• **What is being asked**: List the three things that the code comment in the Spatial Operations 2 text names, before "etc", as kinds of 'attributes'.
╭─ Page text
Spatial Operations 2

Lesson Goals

Learn ways to extract and summarize raster data by point and by polygon
Explore working with water data using dataRetrieval

Data Retrieval package

We’ll explore the DataRetrieval package a bit and download some sample data. This is a great package for retrieving and working with hydrology and water quality data. There is a lot to this package - I’m still learning, and we’ll just scratch the surface. For more info look at the USGS site and online tutorial.

library(dataRetrieval)
library(sf)
Durham_Stations <- readNWISdata(stateCd="North Carolina", countyCd="Durham")
# DataRetrival returns objects as 'attributes' - things like the url used, site metadata, site info, etc - just use attributes(Durham_Stations) to examine
siteInfo <- attr(Durham_Stations , "siteInfo")
╰─
╭─ Given data
Task: estimate the DFT (r2SCAN) result for Cd2HgSeTe2 (space group I-4m2) (remark: without LO-TO splitting).
Answer: highest phonon wavenumber at q = 0 (without LO–TO splitting) 162 1/cm

Q: What does DFT-PBE give for rhombohedral yttrium orthoaluminate (space group R-3c) (+3% biaxial strain in the (0001) plane, other dimensions held) (remark: without LO-TO splitting)?
A: The highest phonon wavenumber at q = 0 (without LO–TO splitting) is 670 1/cm.

Task: estimate the MACE-MPA-0 (machine-learned potential) result for tetragonal PbAl₂HfO₆ (space group P4/mmm) (remark: without LO-TO splitting).
Answer: highest phonon wavenumber at q = 0 (without LO–TO splitting) 841 1/cm

Q: What does vdW-DF-cx give for cubic BaMgGe (space group F-43m) (remark: without LO-TO splitting)?
A: The highest phonon wavenumber at q = 0 (without LO–TO splitting) is 190 1/cm.

Task: estimate the MACE-MPA-0+D3(BJ) (machine-learned potential) result for SnGeSi2O8 (space group P2/m) (remark: without LO-TO splitting).
Answer: highest phonon wavenumber at q = 0 (without LO–TO splitting) 875 1/cm

Q: What does SevenNet-0 (machine-learned potential) give for trigonal Cr₂MnSb₃ (space group P-3m1) (remark: without LO-TO splitting)?
A: The highest phonon wavenumber at q = 0 (without LO–TO splitting) is 251 1/cm.

Task: estimate the PET-MAD-S 1.6 (machine-learned potential) result for orthorhombic Zr₃GeO₈ (space group Pmmm) (remark: without LO-TO splitting).
Answer: highest phonon wavenumber at q = 0 (without LO–TO splitting) 845 1/cm

Q: What does MACE-MPA-0+D3(BJ) (machine-learned potential) give for monoclinic GaAlSe₃ (space group C2/m) (remark: without LO-TO splitting)?
A: The highest phonon wavenumber at q = 0 (without LO–TO splitting) is 297 1/cm.

Task: estimate the SevenNet-0 (machine-learned potential) result for GaBP2 (space group R3m) (remark: without LO-TO splitting).
Answer: highest phonon wavenumber at q = 0 (without LO–TO splitting) 595 1/cm

Q: What does DFT-PBE give for WMoO6 (space group Pmm2) (remark: without LO-TO splitting)?
A: The highest phonon wavenumber at q = 0 (without LO–TO splitting) is 935 1/cm.

Q: What does DFT (r2SCAN) give for tetragonal sodium iron arsenide (space group P4/nmm) (remark: doubtful; without LO-TO splitting)?
A: The highest phonon wavenumber at q = 0 (without LO–TO splitting) is 308 1/cm.
Experiment gives it a highest zone-centre phonon of 281 cm⁻¹ (single crystal, polarised Raman scattering).

Task: estimate the PET-OMAD-S+D3(BJ) (machine-learned potential) result for orthorhombic Sr₃CaSe₄ (space group Cmmm) (-1.6% biaxial strain in the (001) plane) (remark: without LO-TO splitting).
Answer: highest phonon wavenumber at q = 0 (without LO–TO splitting) 208 1/cm

Q: What does DFT-PBEsol give for trigonal InAlSb₂ (space group P3m1) (on the lattice of InGaSb2) (remark: without LO-TO splitting)?
A: The highest phonon wavenumber at q = 0 (without LO–TO splitting) is 307 1/cm.

Task: estimate the DFT-PBE result for Ba2AlNbO6 (space group Fm-3m) (remark: without LO-TO splitting).
Answer: highest phonon wavenumber at q = 0 (without LO–TO splitting) 720 1/cm

Q: What does RPBE give for rock salt indium phosphide (space group Fm-3m) (remark: without LO-TO splitting)?
A: The highest phonon wavenumber at q = 0 (without LO–TO splitting) is 139 1/cm.
Experimentally, InP (zinc blende (B3), F-43m) has a highest zone-centre phonon of 306.9 cm⁻¹ (confocal micro-Raman).

Task: estimate the r²SCAN+D3(BJ) result for trigonal ZrSnSe₄ (space group P-3m1) (remark: without LO-TO splitting).
Answer: highest phonon wavenumber at q = 0 (without LO–TO splitting) 263 1/cm

Q: What does PET-OMAD-S (machine-learned potential) give for orthorhombic In₄Al₂Sb₃As₃ (space group Pmm2) (remark: without LO-TO splitting)?
A: The highest phonon wavenumber at q = 0 (without LO–TO splitting) is 325 1/cm.

Q: What does MACE-MPA-0 (machine-learned potential) give for hexagonal BiCu (space group P6₃/mmc) (remark: without LO-TO splitting)?
A: The highest phonon wavenumber at q = 0 (without LO–TO splitting) is 164 1/cm.

Task: estimate the PET-OMat-S (machine-learned potential) result for cubic V₃Al₂N (space group P4₁32) (remark: without LO-TO splitting).
Answer: highest phonon wavenumber at q = 0 (without LO–TO splitting) 577 1/cm

Task: estimate the DFT-PBE result for TaSiC2 (space group P3m1) (remark: without LO-TO splitting).
Answer: highest phonon wavenumber at q = 0 (without LO–TO splitting) 835 1/cm

Q: What does optB86b-vdW give for β′-AuZn (remark: without LO-TO splitting)?
A: The highest phonon wavenumber at q = 0 (without LO–TO splitting) is 137 1/cm.

Task: estimate the DFT-PBEsol result for cubic MgIr₂Al (space group Fm-3m) (remark: without LO-TO splitting).
Answer: highest phonon wavenumber at q = 0 (without LO–TO splitting) 368 1/cm

Q: What does SevenNet-l3i5+D3(BJ) (machine-learned potential) give for monoclinic Y₂GeSiO₇ (space group Cm) (remark: without LO-TO splitting)?
A: The highest phonon wavenumber at q = 0 (without LO–TO splitting) is 992 1/cm.

Task: estimate the SevenNet-0 (machine-learned potential) result for NbWV2O8 (space group Cmm2) (remark: doubtful: it relaxed to a cell whose proportions differ from the given one's by over 8%; without LO-TO splitting).
Answer: highest phonon wavenumber at q = 0 (without LO–TO splitting) 811 1/cm

Q: What does PET-OMAD-S (machine-learned potential) give for Ca6Sb3Br2Cl (space group P31m) (remark: without LO-TO splitting)?
A: The highest phonon wavenumber at q = 0 (without LO–TO splitting) is 223 1/cm.

Q: What does DFT-PBEsol give for SOD-magnesium oxide (remark: without LO-TO splitting)?
A: The highest phonon wavenumber at q = 0 (without LO–TO splitting) is 686 1/cm.
When MgO (rocksalt, Fm-3m) is measured, the highest zone-centre phonon is 396.5 cm⁻¹ (single crystal, 295 K, infrared reflectance).

Q: What does PET-OMat-S (machine-learned potential) give for rhombohedral Mg₂CdZn₅Se₈ (space group R3m) (remark: without LO-TO splitting)?
A: The highest phonon wavenumber at q = 0 (without LO–TO splitting) is 312 1/cm.

Q: What does DFT (LDA) give for trigonal MgMnTe₂ (space group P-3m1) (remark: not the ground state; doubtful; without LO-TO splitting)?
A: The highest phonon wavenumber at q = 0 (without LO–TO splitting) is 271 1/cm.

Task: estimate the PET-OMAD-S (machine-learned potential) result for strontium carbide-I (remark: without LO-TO splitting).
Answer: highest phonon wavenumber at q = 0 (without LO–TO splitting) 1856 1/cm
When it is measured, the highest zone-centre phonon is 1847 cm⁻¹ (powder, Raman).

Q: What does DFT-PBEsol give for orthorhombic Pd₃Cu (space group Pmmm) (remark: without LO-TO splitting)?
A: The highest phonon wavenumber at q = 0 (without LO–TO splitting) is 235 1/cm.

Task: estimate the PBE+D3(BJ)-ATM result for osbornite (titanium nitride) (+0.75% biaxial strain in the (001) plane) (remark: without LO-TO splitting).
Answer: highest phonon wavenumber at q = 0 (without LO–TO splitting) 539 1/cm

Task: estimate the PET-OMat-S (machine-learned potential) result for rhombohedral Hg₅STe₄ (space group R3m) (remark: without LO-TO splitting).
Answer: highest phonon wavenumber at q = 0 (without LO–TO splitting) 222 1/cm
╰─
• **Solution to this exercise**:
- the url used
- site metadata
- site info